Things we (finally) know about network queues

Things we (finally) know about network queues

How big should your queue be, and what should you do when it fills up? Many times, we implement or even deploy a networking system before we have answered those questions. Luckily, recent research has given us some guidelines. Here's what we know:

There are two ways to deal with a full queue: drop packets, or throttle incoming packets (backpressure).
Most network queues are mostly empty. The only exceptions are caused by burstiness (uneven incoming packet rates), and bottlenecks (exactly one slowest queue per network path).
Queues exist only to handle burstiness. If traffic flowed at a constant rate, every queue would be empty except the bottleneck, which would be full (bufferbloat), no matter its limit.
- Corollary: limit queue length to a statistically large burst (eg. 99th percentile).
Backpressure may be implicit. For example, if an ethernet driver is slow to pull packets from the Linux netdev queue x into the device's ring buffer y, then there is implicit backpressure from y to x even though no signal is sent to x.
Dropping packets should be intentional. An ethernet device will tail-drop incoming packets if its (usually fixed-size) receive ring buffer is exhausted, leaving software no control over what to drop. To take control, we could add a big software queue and unload the device's receive ring buffer to it as quickly as possible.
Burstiness can come from inside a router or switch. Examples: It's more CPU-efficient to process 100 packets at a time instead of one.

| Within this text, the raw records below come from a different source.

Simulation summary

hydroxylated monoclinic HfO2(-111) surface (2.3 terminal OH/nm², 2.3 bridging OH/nm²), surface O atom (bonded to 3 Hf, and to Hf of the adsorbate; 1.2 Å below the adsorbate-free surface's top heavy atom) beside the adsorbed product of the step O-Hf(NMe2)3* + O3 → O-Hf(NMe2)2(NMeCH2-OOOH)* (earlier: Hf(NMe2)4 binds at O-H and loses NMe2 as HNMe2), surface coverage 0.76 nm⁻² / r2SCAN+rVV10 (remark: the product may have lower forms) / shortest O–Hf bond: 2.19 Å / length of the longest oxygen–hafnium bond: 2.30 Å / d(O–Hf_ads): 2.22 Å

Calculated properties

| Compound | System | Method | Remark | Lower limit of log10 of the uptake rate on Ru(0001) over that on SiO2 (150 °C) | Lower limit of log10 of the uptake rate on Ru(0001) over that on SiO2 (250 °C) | Lower limit of log10 of the uptake rate on Ru(0001) over that on SiO2 (350 °C) | Upper limit of log10 of the uptake rate on Ru(0001) over that on SiO2 (150 °C) | Upper limit of log10 of the uptake rate on Ru(0001) over that on SiO2 (250 °C) | Upper limit of log10 of the uptake rate on Ru(0001) over that on SiO2 (350 °C) |
|---|---|---|---|---|---|---|---|---|---|
| bare Ru(0001) as against amorphous SiO2 with 4.1 × 10¹⁴ OH/cm² | initial uptake of (1-ethyl-1,4-cyclohexadiene)(ethylbenzene)ruthenium after the inhibitor acetylacetone (enol) (100 Pa; a full layer wherever it stays), under 10 Pa of precursor | transition-state theory on rev-vdW-DF2//r2SCAN+rVV10 (no better than guessing on published processes) | this method missed its lab check on sticking probabilities; first steps on ideal surfaces, not a film's selectivity; one patch of a glass that a learned potential made; the limits are for a further step that takes 1 s or no time; the reference surface relaxed to a lower form; the slab has a lower form; this approach missed its lab check on selectivity; uptake on Ru(0001) is rough; uptake on SiO2 is rough | -25.9 | -20.7 | -17.1 | -19.8 | -12.9 | -9.9 |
First-principles data

Formula  Space group  Theory  Result
GaSbCl6  P21/c  r2SCAN  Ga EFG V_zz -5.19 10²¹ V/m²; field-gradient asymmetry (V_xx − V_yy)/V_zz at the Ga nucleus 0.42; ⁶⁹Ga NQR frequency 11.04 MHz; nuclear quadrupole coupling constant (NQCC) of gallium-69 21.46 MHz
TiSiAs  P4/nmm  r2SCAN  calculated electronic band gap 0.00 eV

DFT results

| Compound | Space group | Case | Theory | Remark | Result | lab value |
|---|---|---|---|---|---|---|
| MnAgSrAs<sub>2</sub> | I-4m2 | - | DFT-r2SCAN | - | net magnetic moment μ 0.80 Bohr magnetons per atom | - |
| In2BSbAs2 | Imm2 | - | DFT-PBEsol | - | unit-cell parameter a 4.051 Å; b 12.10 Å; unit cell dimension c 5.941 Å; density 5.840 g cm⁻³; average nearest-neighbor distance ⟨d<sub>NN</sub>⟩ 2.306 Å; shortest bond length from B to its first coordination sphere 2.076 Å | - |
| Ga<sub>6</sub>N<sub>5</sub>P | P-6m2 | - | DFT (LDA) | doubtful: the gap is so narrow that the bands may be inverted | electron effective mass m* 0.15 m_e | - |
| FeAuOS | R3m | - | DFT-r2SCAN | - | net magnetic moment μ 0.54 Bohr magnetons per atom | - |
| HfS<sub>3</sub> | P2<sub>1</sub>/m | uniaxial strain ∥ [001]: -3%, transverse dimensions constant | PBE+D3(BJ) | - | E<sub>strain</sub> 3.996 meV/atom; uniaxial stress (tension positive) -2.163 GPa | - |
| NiCo<sub>2</sub>Si<sub>6</sub> | Immm | under 10 GPa | DFT (LDA) | - | calculated E<sub>gap</sub> 0.00 eV | - |
| CrW<sub>2</sub>O<sub>9</sub> | Cmmm | - | DFT-PBE | without LO-TO splitting | highest optical phonon frequency at Γ 917 1/cm | - |
| L10 NiCo | P4/mmm | under 15 GPa | MEAM (force field) | - | lowest optical phonon frequency at Γ (imaginary shown as negative) 256.3 1/cm | - |
| hexagonal BN | - | - | DFT (LDA) | - | volume per atom 8.8 Å3/atom | volume 9.04 Å³/atom (diffraction) |
| layered lithium cobalt oxide | - | biaxially strained by +3% in the (0001) plane, cell otherwise fixed | DFT-PBE | doubtful | average ε<sub>∞</sub> 8.992; long-wavelength refractive index n<sub>∞</sub> averaged over polarisation directions 2.999 | - |
| Ti<sub>4</sub>TeO<sub>3</sub> | P-6m2 | - | PBE+U | - | calculated E<sub>gap</sub> 0.00 eV | - |
| ordered Ta<sub>0.5</sub>Nb<sub>0.5</sub>WS<sub>4</sub> | Cmmm | - | DFT-PBE | doubtful: it includes the strain energy of another functional's geometry | formation energy per atom -0.68 eV/atom | - |
| VCuRb<sub>2</sub>O<sub>4</sub> | Cmc2<sub>1</sub> | - | PBE+U | - | largest single-site spin moment (m<sub>max</sub>) 0.000 Bohr magnetons | - |
| ordered Ta<sub>0.5</sub>Nb<sub>0.5</sub>Co<sub>3</sub> | P-6m2 | -0.75% strain applied along the [11-20] axis | PET-OMat-S (machine-learned potential) | - | E<sub>strain</sub> 0.597 meV/atom; uniaxial stress (tension positive) -2.113 GPa | - |
| FeInSe<sub>2</sub> | I4/mcm | - | DFT (LDA) | doubtful | volume per atom 20.3 Å3/atom | - |
| ordered MoS<sub>1.5</sub>Te<sub>0.5</sub> | - | ultrathin sheet, biaxial strain ε<sub>∥</sub> = -1.5% | DFT-r2SCAN | - | VBM depth below vacuum 5.45 eV | - |
| Sr2Zr2P3Cl3 | Amm2 | at 0.5 GPa | DFT-PBE | doubtful | near-Fermi-level density of states (DOS, window half-width ≈ 0.2 eV) 0.102 states/eV per atom | - |
| ordered PbS<sub>0.25</sub>Se<sub>0.25</sub>Te<sub>0.5</sub> | Pmm2 | under biaxial strain of +0.8% in the (001) plane | DFT-r2SCAN | - | directional harmonic mean hole mass ⟨1/m<sub>h</sub>*⟩⁻¹ 0.136 m_e | - |
| ordered In<sub>0.75</sub>Ga<sub>0.25</sub>P | R3m | +2% strain applied along the [0001] axis | PET-OMat-S (machine-learned potential) | - | E<sub>strain</sub> 3.536 meV/atom; uniaxial stress (tension positive) 2.243 GPa | - |
| CdCl2 | Fm-3m | - | DFT (LDA) | - | total-energy difference E − E_R-3m 177.7 meV/atom | - |
| half-Heusler LuNiSb | F-43m | +3.6% biaxial strain in the (111) plane, other dimensions held | DFT (LDA) | doubtful: the gap is so narrow that the bands may be crossed or inverted | calculated E<sub>gap</sub> 0.04 eV | - |
| ordered ZrGe<sub>0.5</sub>Si<sub>0.5</sub>O<sub>4</sub> | R3m | - | DFT-PBE | - | volume per atom 24.9 Å3/atom | - |
| SnLa<sub>2</sub> | P6<sub>3</sub>/mmc | - | PET-OMat-S (machine-learned potential) | - | formation energy per atom -0.64 eV/atom | - |
| In<sub>3</sub>Se<sub>2</sub>S | Cm | - | PBE0@PBE | - | calculated E<sub>g</sub>^dir 1.587 eV | - |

TSO/GSO are getting popular, and can produce, eg., bursts of 40+ packets from a single 64k buffer. (Pacing leaves time between 64k bursts.) Frame aggregation does the same on wifi. (Wifi nodes can negotiate reduced aggregation sizes if their buffers are small.)
Use backpressure when muxing. In our diagram, from i to x, it is best to use backpressure from x to i so that i can drop packets from individual queues.
- Prioritized handling of incoming packets is equivalent to muxing. Multiple priority queues are drained by a single CPU, creating an implicit single queue. Draining them too slowly creates implicit backpressure.
Drop packets when demuxing. From y to o, it's best to drop packets at o rather than use backpressure from o to y. Otherwise, a single full output queue could starve the others by stopping y. (Example: imagine if a full queue to a 1 Mbps wifi station could stop traffic to a 100 Mbps wifi station. Some Linux wifi drivers suffer from this.)
- Prioritizing outgoing packets is demuxing. You must prioritize first, then drop packets from the low-priority queues. Prioritizing too slowly creates backpressure on all packets, which would punish high priority packets.
Tail drop is worst drop. There are several variants of AQM (active queue management) with different tradeoffs, but almost all are better than dropping the newest packet when a queue is full. Even the opposite ("head drop") is better in many cases. (Later TCP ACKs encompass all the information from previous ACKs, so if you have to drop one, it might as well be the oldest one.) CoDel is a more refined AQM. Most AQMs are the same speed or only slightly slower than tail drop.
Some queues are way too short, and you have to design around it. For example, consumer-grade ethernet switches might have only one or two packets of queue space per port. Burstiness must be artificially reduced in order for these switches to protect traffic when busy. This leads to inventions like TCP pacing and TCP BBR.
Ethernet "pause" frames usually make things worse. A general-purpose ethernet switch looks like our diagram: a mux and a demux chained together. At the mux, you want backpressure on the individual queues i. At the demux, you want to drop packets when queues o get full. Unfortunately, the latter prevents the former; since o drops packets, x and y are always empty, so there is no backpressure to apply to i. Unfortunately that's correct behaviour. Imagine incoming port i₁ wants to send traffic alternately to ports o₁ and o₂. It would be wrong to pause i₁ just because o₁ is full, because that will starve o₂. There is no "correct" solution except adequate buffering (for transients) on o₁ and o₂.
- "Pause" frames work when the bottleneck is x or y rather than o. For example, we connected the input to a 400 Mbps MoCA chip to one output port on our switch via gigabit RGMII. The MoCA chip may be connected to many other MoCA targets, but it is not a demux: all traffic goes out on the shared MoCA bus, which acts like queue y in our diagram. The MoCA chip should apply backpressure so that better decisions can be made at i.
  
  (However, it would be wrong to further propagate backpressure from individual MoCA targets back to y. The MoCA bus itself acts as an implicit zero-queue demux o; individual targets will have to drop packets if they can't handle them.)
"Fair" queueing is undefinable, but we have to try. All of the above helps get you to an optimal point where you eventually need to drop packets at i or o. Unfortunately, deciding which streams to drop is impossible in the general case. In the simple example of a server where i₁ is very heavy but i₂ has only a trickle of traffic, and queue space is exhausted, should you drop traffic from i₁? What if i₁ has 100 users behind a NAT but i₂ has only one user? There is no answer that works in all situations.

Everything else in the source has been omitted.